Paddy the pigeon was bred in Moyleen, Carnlough.
He was decorated for being the first bird to fly back with news of the D-Day landings in Normandy in World War II.
Paddy is one of 62 animals who received the PSDA Dickin Medal, the animal equivalent of the Victoria Cross, for bravery in the war.
Like many homing pigeons, he was "volunteered" by his owners in response to an appeal by the government to support the war effort.
As radio signals could compromise operations, carrier pigeons were used to ferry important messages back to Britain. The pigeons formed the National Pigeon Service.
Paddy even had his own number - NPS.43.9451.

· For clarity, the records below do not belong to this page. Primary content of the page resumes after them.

Simulation summary

cubic Bi2O3 (space group Fd-3m) was studied in r²SCAN+D4, where its effective mass of electrons equals 0.54 mₑ.
rhombohedral In4Se3S (space group R3m) (at 4 gigapascals) was studied in PBE+D3(BJ), where its V/N equals 25.8 Å^3/atom.
Within LDA, fluorite-type Ga2Au is found to have a compression modulus of 96 GPa.
Within SevenNet-l3i5 (machine-learned potential), BaRuBi2 (space group I4/mmm) (remark: without LO-TO splitting) is found to have a maximum zone-center phonon frequency (no LO-TO splitting) of 187 cm⁻¹.
B19 AuCd (space group Pmma) was studied in GGA-PBE, where its density of electronic states g(E) within roughly 0.2 eV on either side of the Fermi level equals 0.301 states/eV per atom and its average Fermi velocity equals 11.59 10⁵ m/s.
Sn2GeSiO8 (space group Pm) was studied in r²SCAN, where its relative energy vs. P2/m ordering equals 3.993 meV/atom.
Within GGA-PBEsol, hexagonal CO2 (space group P6222) is found to have a total-energy difference E − E_P6422 of 0.00 meV/atom.
hexagonal close-packed Ru (under biaxial strain of -3.6% in the (11-20) plane, other dimensions fixed) was studied in GGA-PBEsol (remark: without LO-TO splitting), where its maximum zone-center phonon frequency (no LO-TO splitting) equals 340 cm⁻¹.
tetragonal Hf2Ba3O7 (space group I4/mmm) (at 1.5 gigapascals) was studied in r²SCAN, where its calculated minimum direct energy gap equals 4.306 eV.
Within GGA-PBEsol, rhombohedral Al3YO6 (space group R3) is found to have a formation energy per atom of -3.15 eV/atom.
tetragonal VBiSr2O6 (space group I4mm) was studied in PBE+U, where its unit-cell parameter a equals 5.713 Å and its length of lattice vector c equals 9.912 Å.
orthorhombic HgCsSbSe3 (space group Cmc21) (ε_biax = -2% in the (100) plane) was studied in LDA, where its maximum distance from Cs to its first-shell neighbors equals 3.748 Å and its εzz (z normal to the (100) plane) equals 1.312 %.
rhombohedral Al2Te3 (space group R3) was studied in LDA, where its effective mass of electrons equals 0.15 mₑ.
orthorhombic ZrHfSi2 (space group Pmm2) (cell parameters taken from HfTiSi2) was studied in GGA-PBEsol, where its density of electronic states g(E) within roughly 0.4 eV on either side of the Fermi level equals 0.364 states/eV per atom.
Within revTPSS, tetragonal PbGe5 (space group I-4m2) is found to have a density of electronic states g(E) within roughly 0.2 eV on either side of the Fermi level of 0.099 states/eV per atom.
Within GGA-PBEsol, Sn6C (space group P-31c) (remark: doubtful) is found to have a density of electronic states g(E) within roughly 0.4 eV on either side of the Fermi level of 0.494 states/eV per atom.
Experimentally, unstrained Ta2Se8I (I422) has a band gap of 0.26 eV (full Peierls gap, below 263 K transition, resistivity vs temperature). tetragonal Ta2Se8I (space group I422) (ε_biax = -1.6% in the (001) plane) was studied in GGA-PBE, where its calculated band-gap energy equals 0.00 eV.
Within GGA-PBE, trigonal Zn3Hg3TeS2Se3 (space group P31m) is found to have a formation energy per atom of -0.40 eV/atom.
In the lab, GeO2 (P42/mnm) shows a volume of 9.22 Å³/atom (diffraction). Within LDA, tetragonal GeO2 is found to have a V/N of 9.2 Å^3/atom.
Measurements on unstrained Sc3LaB4O12 (Cc) find a volume of 11.10 Å³/atom (diffraction). huntite-type Sc3LaB4O12 (-2% [1-100] uniaxial strain) was studied in GGA-PBEsol, where its V/N equals 11.0 Å^3/atom.
trigonal Bi3GaIn2 (space group P3m1) was studied in GGA-PBE, where its V/N equals 38.1 Å^3/atom.
Within PBEsol+D3, trigonal Ga3P2Sb (space group P3m1) is found to have a density of electronic states g(E) within roughly 0.2 eV on either side of the Fermi level of 0.031 states/eV per atom.
Within PBE+D4, orthorhombic AgInS (space group Pmmm) (at 15 gigapascals) is found to have a density of electronic states g(E) within roughly 0.4 eV on either side of the Fermi level of 0.324 states/eV per atom.
Within GGA-PBE, monoclinic Ca4PVS8 (space group C2/m) is found to have a mass density of 2.739 g/cm3, a mean distance to the closest neighbouring atom of 2.480 Å, a unit-cell parameter a of 14.87 Å, a lattice constant b of 4.672 Å, a length of lattice vector c of 9.112 Å and an angle β between the conventional lattice vectors a and c of 107.1 degrees.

The Germans rumbled the importance of the winged courier service and stationed a flight of hawks at Calais to intercept the Allied pigeons.
Paddy, however, wasn't only a brave pigeon, he was also incredibly quick.

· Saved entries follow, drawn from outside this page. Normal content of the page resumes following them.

Calculated properties

compound; symmetry; system; functional; result
Ca3(PO4)2; Amm2; -; r2SCAN; "3p-projected electron count per P site in the occupied bands 1.1; occupied P 3p band center relative to the valence band maximum -5.02 eV; 2p-projected electron count per O site in the occupied bands 5.2; occupied O 2p band center relative to the valence band maximum -2.78 eV"
LiYPb2; P4/mmm; -; r2SCAN; "⟨V_Bader⟩(Li) 4.3 Å3; ⟨V_Bader⟩(Y) 18.3 Å3; ⟨V_Bader⟩(Pb) 39.7 Å3"
PtSc2As; Amm2, No. 38; -; r2SCAN; "4p-projected electron count per As site in the occupied bands 4.1; occupied As 4p band center relative to the Fermi level -3.89 eV"
Zr2Au3Al4; Cmce; -; r2SCAN; "ωp 3.29 eV; Fermi-surface rms average of vF 5.07 ×10⁵ m/s; electrical resistivity times electron MFP 24.6 ×10⁻¹⁶ Ω m²; minimum plasma frequency 2.13 eV; maximum plasma energy ħω_p 3.91 eV; resistivity scaling figure of merit ρλ for the best axis 18.6 ×10⁻¹⁶ Ω m²"
ScPd4Ga; C2/m; -; r2SCAN; "⟨V_Bader⟩(Sc) 9.8 Å3; ⟨V_Bader⟩(Pd) 17.6 Å3; ⟨V_Bader⟩(Ga) 12.7 Å3"
HgBaCsBr5; C2/c, No. 15; -; r2SCAN+rVV10; "zz component of the Cs electric-field-gradient tensor in its principal axis system 5.48 ×10²¹ V/m²; ηQ(Cs) 0.65; modulus of the cesium nuclear quadrupole coupling e²Qq/h 0.455 MHz; highest pure quadrupole resonance frequency of cesium 0.093 MHz; zz component of the Ba electric-field-gradient tensor in its principal axis system -11.1 ×10²¹ V/m²; ηQ(Ba) 0.22"
NaLaN4H8; Cc, No. 9; -; r2SCAN; "hole effective mass along b 5.2 m₀; effective hole mass 10° away from the [10−1] direction 6.0 m₀; effective hole mass mh parallel to [101] 9.9 m₀"
Ga4Ag4Mg; C2/m, No. 12; -; r2SCAN; "unscreened intraband plasma energy 6.72 eV; smallest principal value of unscreened ħω_p 6.50 eV; energy of the lowest plasmon mode 11.52 eV; Q_LSP (−ε′/ε″) at 633 nm 1.3; solar absorptance of an opaque sample 21 %; luminous transmittance of a 10 nm thick film 23 %"
Ir2MnW; I4/mmm, No. 139; -; r2SCAN; "wavelength of the dip in reflectivity 740 nm; reflectance R(λ_dip) 54 %"
Mn8Ca6Sr2O23; Pmm2, No. 25; -; r2SCAN+U; heat of formation -2.52 eV per atom
MnCu2GeSe4; I-42m, No. 121; -; r2SCAN; "K/μ 2.65; vl 4.28 km/s; transverse elastic wave velocity vt 2.14 km/s; average speed of sound 2.40 km/s; TD 254 K; minimum phonon thermal conductivity 0.60 W/mK"
LaYCu10; Pmmm; -; r2SCAN; "ωp 4.89 eV; Fermi-surface rms average of vF 5.05 ×10⁵ m/s; electrical resistivity times electron MFP 11.5 ×10⁻¹⁶ Ω m²; minimum plasma frequency 3.82 eV; maximum plasma energy ħω_p 6.51 eV; resistivity scaling figure of merit ρλ for the best axis 7.35 ×10⁻¹⁶ Ω m²"
SrPuRuO6; P-31c; -; r2SCAN; "distance between the nearest ruthenium and oxygen atoms 1.96 Å; distance between the nearest plutonium and oxygen atoms 2.13 Å; distance between the nearest strontium and oxygen atoms 2.54 Å"
MnCoRuGa; F-43m; 99Ru Mössbauer spectrum; r2SCAN; "Ru isomer shift δ (vs. Ru metal) -0.26 mm/s; electric quadrupole interaction parameter eQV_zz for ruthenium -0.18 mm/s; zz component of the Ru electric-field-gradient tensor in its principal axis system -2.27 ×10²¹ V/m²; ηQ(Ru) 0.00"
CaYAuSi3; Fmmm; -; r2SCAN; "absorptive part of the interband relative permittivity at 0.5 eV 15; absorptive part of the interband relative permittivity at 0.75 eV 17; absorptive part of the interband relative permittivity at 1 eV 17; absorptive part of the interband relative permittivity at 1.25 eV 13; absorptive part of the interband relative permittivity at 1.5 eV 14; absorptive part of the interband relative permittivity at 2 eV 16"
Ru2CoHf3; P4/mmm, No. 123; -; r2SCAN; "zz component of the Co electric-field-gradient tensor in its principal axis system 0.33 ×10²¹ V/m²; ηQ(Co) 0.00; modulus of the cobalt nuclear quadrupole coupling e²Qq/h 3.34 MHz; highest pure quadrupole resonance frequency of cobalt 0.715 MHz; zz component of the Ru electric-field-gradient tensor in its principal axis system 0.75 ×10²¹ V/m²; ηQ(Ru) 0.00"
YMgGa; P-62m; -; r2SCAN; N(EF) 0.11 per eV per atom
KNaMgH4; Cmcm; -; HSE06; computed band gap 4.45 eV
YLa4Te7; Cm, No. 8; -; r2SCAN+rVV10; "5p-projected electron count per Te site in the occupied bands 4.5; occupied Te 5p band center relative to the Fermi level -3.33 eV"
SnAuAsTe3; P2_1/m, No. 11; -; r2SCAN+rVV10; average electron effective mass 0.20 m₀
Ta2Cu; I4/mcm; -; r2SCAN; "absorptive part of the interband relative permittivity at 0.5 eV 95; absorptive part of the interband relative permittivity at 0.75 eV 71; absorptive part of the interband relative permittivity at 1 eV 48; absorptive part of the interband relative permittivity at 1.25 eV 37; absorptive part of the interband relative permittivity at 1.5 eV 27; absorptive part of the interband relative permittivity at 2 eV 26"
Bi2Ca2Ra2O; I4/mmm, No. 139; -; r2SCAN+rVV10; energy separation between the two highest valence bands 0.00 eV
GaPd6Fe2; Fmmm, No. 69; -; r2SCAN; μ_Fe 3.44 Bohr magnetons
NiCo2Sc3; P4/mmm, No. 123; -; r2SCAN with spin–orbit coupling; spin magnetization 0.11 T
In2YbP2; R-3m, No. 166; -; r2SCAN; "Yb 5d partial density of states at the Fermi level per eV per Yb atom 0.010; Yb 4f partial density of states at the Fermi level per eV per Yb atom 0.18; In 5s partial density of states at the Fermi level per eV per In atom 0.025; In 5p partial density of states at the Fermi level per eV per In atom 0.003; P 3p partial density of states at the Fermi level per eV per P atom 0.024"
Pt3Pd3Mn2; Pmmm, No. 47; -; r2SCAN; "ωp 3.75 eV; Fermi-surface rms average of vF 3.03 ×10⁵ m/s; electrical resistivity times electron MFP 12.7 ×10⁻¹⁶ Ω m²; minimum plasma frequency 3.39 eV; maximum plasma energy ħω_p 3.93 eV; resistivity scaling figure of merit ρλ for the best axis 11.4 ×10⁻¹⁶ Ω m²"
C9H16N2O3; P-1; -; r2SCAN+rVV10; "effective hole mass 8° away from the [11−1] direction 3.4 m₀; effective hole mass 17° away from the [1−10] direction 34 m₀"
CuPuBr6; C2/m; -; r2SCAN+rVV10; "effective mass mn* for electrons 2° away from [101] 1.8 m₀; me* along b 7.3 m₀; effective mass mn* for electrons 2° away from [10−1] 23 m₀"
Zn3La3Ge2; Cmcm, No. 63; -; r2SCAN; "absorptive part of the interband relative permittivity at 3 eV 12; absorptive part of the interband relative permittivity at 5 eV 8.5"
Pt8Ca3Sr; R3m, No. 160; -; r2SCAN; "unscreened intraband plasma energy 4.57 eV; Q_LSP (−ε′/ε″) at 633 nm 0.39; solar absorptance of an opaque sample 38 %; luminous transmittance of a 10 nm thick film 28 %; spectral width of the hyperbolic regime 0.00 eV; mean imaginary part of the interband dielectric function from 800 to 2500 nm 31"
TlPd6V; P4/mmm, No. 123; -; r2SCAN; "6p-projected electron count per Tl site in the occupied bands 1.8; occupied Tl 6p band center relative to the Fermi level -3.62 eV"
HfYSr2As4; P2/m, No. 10; -; r2SCAN+rVV10; bulk resistivity times mean free path along the axis where the product is largest 52.5 ×10⁻¹⁶ Ω m²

He received the PDSA Dickin Medal on 1 September 1944 for recording the quickest time to return with information from the D-Day landings at Normandy on 6 June that year while he was serving with the RAF.
Dogs, horses, pigeons and a cat received medals because they helped save thousands of lives in the war.
They are buried at the PDSA animal cemetery in Redbridge, Ilford and all are being remembered at a special ceremony.
Veteran military personnel who served with the animals will stage a march past and a bugler will sound the Last Post.
A fly-past by pigeons will commemorate the 32 birds who were honoured for their bravery.
Actress Jenny Seagrove is to formally reopen the cemetery. Restoration work was carried out over the past year with the help of a £50,000 grant from the Big Lottery Fund's People's Millions.
Paddy's medal was sold to a pigeon fancier for almost £7,000 at an auction in Dublin in September 1999.